I'm implementing a data structure which, under the hood, is a complete balanced tree of fixed degree d, and I want to store the tree in a contiguous form to free the space of node pointers. So I thought of putting the nodes into the breadth-first order used in heaps, but then I'm worried about cache performance of a typical search from the root down to a leaf, since at each level l, I jump over a lot of elements.

Is there a way to obtain compact contiguous representation of a d-ary complete tree, based on depth-first order instead?

This way, the nodes touched during a search of a leaf seem to me more likely to be found closer to each other. The problem then is how to retrieve the index of the parent and children of a node, but also I'm wondering which operations on the tree are in general efficient in this setting.

I'm implementing this thing in C++, in case it matters at all.

# Best How To :

For simplicity, I'm going to limit my discussion to binary trees, but what I say holds true for n-ary trees, too.

The reason heaps (and trees in general) are stored in arrays breadth-first is because it's much easier to add and remove items that way: to grow and shrink the tree. If you're storing depth-first, then either the tree has to be allocated at its maximum expected size, or you have to do a lot of moving items around when you add levels.
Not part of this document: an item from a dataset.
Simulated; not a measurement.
{"formula": "Bi2MgTe4", "space_group": "R-3m", "property": "Seebeck coefficient against doping and temperature", "of": {"carriers": "holes"}, "method": {"name": "Boltzmann equation at a constant relaxation time, on r²SCAN's bands with spin–orbit coupling and without rVV10", "program": "The DFT code and BoltzTraP2 26.3.1", "known_error": "In our tests on six undoped semimetals at 300 K, it had the wrong sign in four, and missed the measured coefficients by 9 to 177 μV/K. In later tests with the DFT code on ScAs and WSi₂, whose bands overlap by over 1 eV, it had the right signs, and missed their small coefficients by up to 7 μV/K. In our tests on 18 doped crystals with gaps under 1 eV in r²SCAN, it missed 76 measured coefficients by 24 μV/K in the median, and nine in ten by under 100."}, "notes": ["BoltzTraP2 interpolated the bands from 84 k-points that symmetry leaves distinct, and misses further points near the edges by about 4 meV.", "The undoped values hang on the gap, and the coefficient above all on the assumption that electrons and holes have the same relaxation time.", "Each mass is that of one parabolic band with as many holes and the same conductivity or Seebeck coefficient. Those are of the holes alone, and count the undoped crystal's own among them.", "The values without an axis are for grains of all orientations side by side.", "While one sign of carrier conducts, the coefficient depends on how the relaxation time changes with energy, and not on its length. The second set of values has scattering in proportion to the density of states, which in doped crystals missed measurements by more, nearly always falling short, and sometimes had the wrong sign.", "Doping only moves the Fermi level in the static crystal's bands, which is crude at 10²¹ per cm³. Phonon drag and polarons are left out, and whether the crystal can be so doped or so heated isn't calculated.", "The remaining notes are on the crystal's structure and ground state.", "The ground state's two gaps alone don't show whether spin–orbit coupling has inverted the bands.", "Without spin–orbit coupling, the gap in r²SCAN+rVV10 of a compound of Pb, Bi or Po can be far wider than the real one, as it is in PbTe and Bi₂Te₃.", "With spin–orbit coupling a gap in r²SCAN+rVV10 is usually too narrow, unless the bands are inverted, so it needn't be nearer the real one than the gap without."], "caution": "Some of these results are doubtful; see the notes after them.", "values": {"net_doping_per_cm3": [1e+18, 1e+19, 1e+20, 1e+21], "seebeck_coefficient_microvolt_per_K": {"300 K": [191, 154, 82, 52], "600 K": [-58, 134, 140, 95], "900 K": [-61, -4, 176, 128]}, "seebeck_coefficient_with_scattering_by_density_of_states_microvolt_per_K": {"300 K": [50, 17, 2, -16], "600 K": [-87, -43, 2, -9], "900 K": [-67, -68, -23, -2]}, "seebeck_coefficient_by_axis_microvolt_per_K": {"a": {"300 K": [187, 155, 84, 39], "600 K": [-64, 130, 138, 77], "900 K": [-70, -14, 166, 110]}, "c": {"300 K": [224, 140, 60, 127], "600 K": [31, 179, 158, 175], "900 K": [74, 141, 267, 199]}}, "conductivity_over_relaxation_time_1e18_per_ohm_m_s": {"300 K": [0.13, 0.76, 3.9, 16], "600 K": [0.6, 0.68, 3.3, 17], "900 K": [1.5, 1.4, 3.0, 18]}, "conductivity_over_relaxation_time_by_axis_1e18_per_ohm_m_s": {"a": {"300 K": [0.18, 1.0, 5.4, 20], "600 K": [0.85, 0.94, 4.6, 21], "900 K": [2.1, 2.0, 4.0, 21]}, "c": {"300 K": [0.037, 0.22, 0.81, 7.1], "600 K": [0.12, 0.16, 0.79, 9.4], "900 K": [0.28, 0.3, 0.87, 11]}}, "undoped_seebeck_coefficient_microvolt_per_K": {"300 K": -100, "600 K": -83, "900 K": -67}, "undoped_seebeck_coefficient_with_scattering_by_density_of_states_microvolt_per_K": {"300 K": -117, "600 K": -89, "900 K": -67}, "undoped_seebeck_coefficient_by_axis_microvolt_per_K": {"a": {"300 K": -107, "600 K": -88, "900 K": -76}, "c": {"300 K": -10, "600 K": 4, "900 K": 66}}, "undoped_conductivity_over_relaxation_time_1e18_per_ohm_m_s": {"300 K": 0.099, "600 K": 0.63, "900 K": 1.5}, "undoped_conductivity_over_relaxation_time_by_axis_1e18_per_ohm_m_s": {"a": {"300 K": 0.14, "600 K": 0.89, "900 K": 2.1}, "c": {"300 K": 0.021, "600 K": 0.12, "900 K": 0.28}}, "undoped_carriers_of_each_sign_per_cm3": {"300 K": 2.7e+17, "600 K": 3.5e+18, "900 K": 1.4e+19}, "fermi_level_below_the_valence_band_top_eV": {"300 K": [-0.01, 0.06, 0.16, 0.43], "600 K": [-0.06, -0.01, 0.14, 0.41], "900 K": [-0.08, -0.06, 0.09, 0.37]}, "conductivity_mass_in_electron_masses": {"300 K": [0.26, 0.37, 0.72, 1.8], "600 K": [0.56, 0.6, 0.85, 1.6], "900 K": [0.85, 0.87, 1.0, 1.6]}, "seebeck_mass_in_electron_masses": {"300 K": [0.2, 0.3, 0.62, 1.7], "600 K": [0.43, 0.46, 0.61, 1.7], "900 K": [0.63, 0.64, 0.74, 1.6]}, "highest_power_factor_over_relaxation_time_1e10_W_per_m_K2_s": {"300 K": 4.2, "600 K": 16, "900 K": 29}, "doping_at_that_power_factor_per_cm3": {"300 K": 1e+21, "600 K": 1e+21, "900 K": 1e+21}, "seebeck_coefficient_at_that_power_factor_microvolt_per_K": {"300 K": 52, "600 K": 95, "900 K": 128}, "with_a_coefficient_of_at_least_100_microvolt_per_K": {"highest_power_factor_over_relaxation_time_1e10_W_per_m_K2_s": {"300 K": 2.7, "600 K": 6.5}, "doping_at_that_power_factor_per_cm3": {"300 K": 6e+19, "600 K": 1e+20}, "seebeck_coefficient_at_that_power_factor_microvolt_per_K": {"300 K": 100, "600 K": 130}}, "gap_of_these_bands_eV": 0.08}, "structure": {"cell": {"a": 4.347, "c": 41.814}, "sites": [["Bi", "6c", 0, 0, 0.4224], ["Mg", "3a", 0, 0, 0], ["Te", "6c", 0, 0, 0.1301], ["Te", "6c", 0, 0, 0.2947]], "relaxed_in": "r²SCAN+rVV10", "starting_structure": "a calculated one, made by putting other elements into a structure from the Materials Project or the Crystallography Open Database and relaxing it with the learned potential PET-OMat"}, "ground_state": {"method": "r²SCAN+rVV10", "program": "dft", "energy_above_hull_meV_per_atom": 9, "magnetic_order": "none"}, "notes_on_the_results": {"notes": ["The undoped crystal's own electrons and holes change the coefficient by 10 μV/K or more up to 10¹⁸ per cm³ at 300 K, up to 10¹⁹ at 600 K and up to 10²⁰ at 900 K, and the second set's often at heavier doping and lower temperature too. Those values, of which some even have their sign reversed, hang on the gap, and on giving electrons and holes the same relaxation time. r²SCAN usually makes a gap too narrow. HSE06 gives these bands a gap of 0.16 eV.", "The bands have a gap of 0.08 eV, against a gap of 1.05 eV without spin–orbit coupling. A narrow gap or an overlap can change much with the method, and these results with it.", "Within 0.3 eV of their top, the valence bands have maxima at Γ (one valley).", "The highest power factor is sought among the dopings of 10¹⁷ to 10²¹ per cm³ that give the coefficient the carriers' own sign, and leave the Fermi level within 0.5 eV of the gap. At 300, 600 and 900 K it is still rising at one of those limits. At 300 and 600 K its coefficient is under 100 μV/K in size, so the carriers' own conduction of heat would leave a poor thermoelectric."]}, "run_times": {"this_property": ["r²SCAN single point, 2 runs (7 atoms): 5 s (196 k-points) and 7 s (49 k-points) on 4 vCPUs (AMD EPYC).", "r²SCAN single point with band energies, 3 runs (7 atoms, 49 k-points): from 6 s (bands at 24 k-points) to 28 s (bands at 45 k-points) on 4 vCPUs, summing to 43 s.", "r²SCAN+SOC single point with band energies, 4 runs (7 atoms, 49 k-points): from 8 s (bands at 20 k-points) to 15 s (bands at 32 k-points) on 16 vCPUs (Intel Xeon), summing to 42 s.", "BoltzTraP2, band interpolation and Boltzmann transport (7 atoms, 7 bands, 84 irreducible k-points): 5 s on 4 vCPUs (Intel Xeon).", "BoltzTraP2, band interpolation and search for valleys (7 atoms, 7 bands, 84 irreducible k-points): 4 s on 4 vCPUs (Intel Xeon).", "Together these used 15 vCPU-minutes."]}}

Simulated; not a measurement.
{"formula": "Zr2Fe3Si", "space_group": "P6_3/mmc", "property": "dilute substitutional solute", "of": {"solute": "Ga"}, "method": {"name": "r²SCAN supercell, relaxed in a fixed cell and corrected for its strain", "program": "dft", "known_error": "In pure non-magnetic metals, plain r²SCAN missed 22 measured heats of solution by 0.13 eV on average and up to 0.5, 32 changes of volume by 0.6 Å³ and up to 3.8, with transition metals' the worst, and 18 bindings with a vacancy by 0.07 eV and up to 0.2, and all three heats at saturation were 0.3 to 0.7 eV too high; no compound was checked; no magnet was checked in this functional."}, "notes": ["The remaining notes are on the crystal's structure and ground state.", "r²SCAN can give a metal moments that are too large, or that the real one lacks, and can choose the wrong order."], "structure": {"cell": {"a": 4.982, "c": 8.166}, "sites": [["Zr", "4f", "1/3", "2/3", 0.0631], ["Fe", "6h", 0.8307, 0.6614, 0.25], ["Si", "2a", 0, 0, 0]], "relaxed_in": "r²SCAN", "starting_structure": "a calculated one from the Materials Project"}, "values": {"replaces": "Si", "heat_of_solution_from_its_element_eV": -0.8, "chemical_potential_of_the_replaced_atom_for_that_heat_from_its_element_eV": -1.6, "heat_of_solution_at_saturation_eV": 0.13, "change_of_volume_Å3_per_solute_atom": 2.7}, "ground_state": {"method": "r²SCAN", "program": "dft", "energy_above_hull_meV_per_atom": 0, "magnetic_order": "ferrimagnetic"}, "notes_on_the_results": {"notes": ["One atom of Ga took the place of one of Si or Fe or Zr in a ferrimagnetic supercell of 48 atoms that repeats every 9.6 Å, and the atoms were relaxed in the fixed cell. Each of three unlike sites was calculated.", "Its heat of solution on Si is −0.80 eV, counted from α-Ga (space group Cmce), so dissolving it gives off heat. That is for the growth of the host that favours the solute most, with a chemical potential, counted from the element at 0 K, of −1.60 eV for Si, in equilibrium with solid ZrFe₂ from the Materials Project and solid Zr₃Si₂ from the Materials Project. The heat would be 0.01 eV on Fe and 0.30 eV on Zr, in the growth that favours each. So those differences needn't be site preferences. The Ga prefers the site of Si to that of Fe by 0.82 eV where the host is grown poorest in Si or Fe, and the site of Si to that of Fe by 0.77 eV where it is poorest in Zr. At saturation the heat on Si is 0.13 eV, with chemical potentials, counted from the elements at 0 K, of −0.90 eV for Ga and −1.57 eV for Si, in equilibrium with solid ZrFe₂ from the Materials Project, solid ZrFe₅ (structure by analogy) and solid ZrGa from the Materials Project. That heat depends on how stable solid ZrFe₅ really is, for which only a predicted structure was used. The higher the heat at saturation, the less dissolves.", "With the Ga on Si, relaxing moves the nearest atoms: 6 Fe by 0.03 Å outwards; 6 Zr by 0.01 Å outwards. The Ga stays on the site, and as nearest neighbours has 6 Fe at 2.54 Å and 6 Zr at 2.94 Å. By the cell's stress and the host's bulk modulus, each atom of Ga would swell the crystal by 2.7 Å³, or 18% of a mean atom's volume. The Ga has next to no moment. It changes the crystal's net moment by −0.41 μB.", "On Fe the Ga would change the volume by +5.4 Å³, and has 4 Fe at 2.47 to 2.59 Å, 2 Si at 2.61 Å and 6 Zr at 2.95 Å. On Zr it would change the volume by −5.4 Å³, and has 9 Fe at 2.86 to 2.97 Å, 4 Zr at 2.90 to 2.99 Å and 3 Si at 3.00 Å.", "No site between the atoms was calculated. Each cell was relaxed again after the Ga had been pushed 0.3 Å off its place, so that no symmetry could hold it. That gained no more than 0.02 eV. A lower form may still have been missed. Zero-point motion and the entropy of vibrations are left out."]}, "run_times": {"this_property": ["Choice of a supercell: 3 s on 16 vCPUs (AMD EPYC).", "r²SCAN single point (12 atoms, 864 k-points, spin-polarised): 66 s on 4 vCPUs (AMD EPYC 9R45).", "r²SCAN single point, 5 runs (spin-polarised): from 27 s (12 atoms, 864 k-points) to 5.7 min (48 atoms, 6×6×6 k-mesh) on 16 vCPUs (AMD EPYC), summing to 13 min.", "r²SCAN relaxation in a fixed cell, 9 runs (48 atoms, 3×3×3 k-mesh, spin-polarised): from 49 s (4 steps) to 2.3 min (5 steps) on 16 vCPUs (AMD EPYC), summing to 13 min.", "Together these used 7.1 vCPU-hours.", "Its runs, timed or not, include those on the perfect crystal, but not any shared ones behind its elements' energies and its competing phases."]}}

But if you know that you're going to have a complete, balanced, n-ary tree, then the choice of BFS or DFS representation is largely a matter of style. There isn't any particular benefit to one over the other in terms of memory performance. In one representation (DFS) you take the cache misses up front, and in the other case (BFS) you take the cache misses at the end.

Consider a binary tree with 20 levels (i.e. 2^20 - 1 items) that contains the numbers from 0 to (2^20 - 1). Each node occupies four bytes (the size of an integer).

With BFS, you incur a cache miss when you get the first block of the tree. But then you have the first four levels of the tree in cache. So your next three queries are *guaranteed* to be in cache. After that, you're guaranteed to have a cache miss when the node index is greater than 15, because the left child is at `x*2 + 1`

which will be at least 16 positions (64 bytes) away from the parent.

With DFS, you incur a cache miss when you read the first block of the tree. As long as the number you're searching for is in the left subtree of the current node, you're guaranteed not to get a cache miss for the first 15 levels (i.e. you continually go left). But any branch that goes right will incur a cache miss until you get down to three levels above the leaves. At that point, the entire subtree will fit into the cache and your remaining queries incur no cache misses.

With BFS, the number of cache misses is directly proportional to the number of levels you have to search. With DFS, the number of cache misses is proportional to the path taken through the tree and the number of levels you have to search. But *on average*, the number of cache misses you incur when searching for an item will be the same for DFS as for BFS.

And the math for computing the node positions is easier for BFS than it is for DFS, especially when you want to find the parent of a particular node.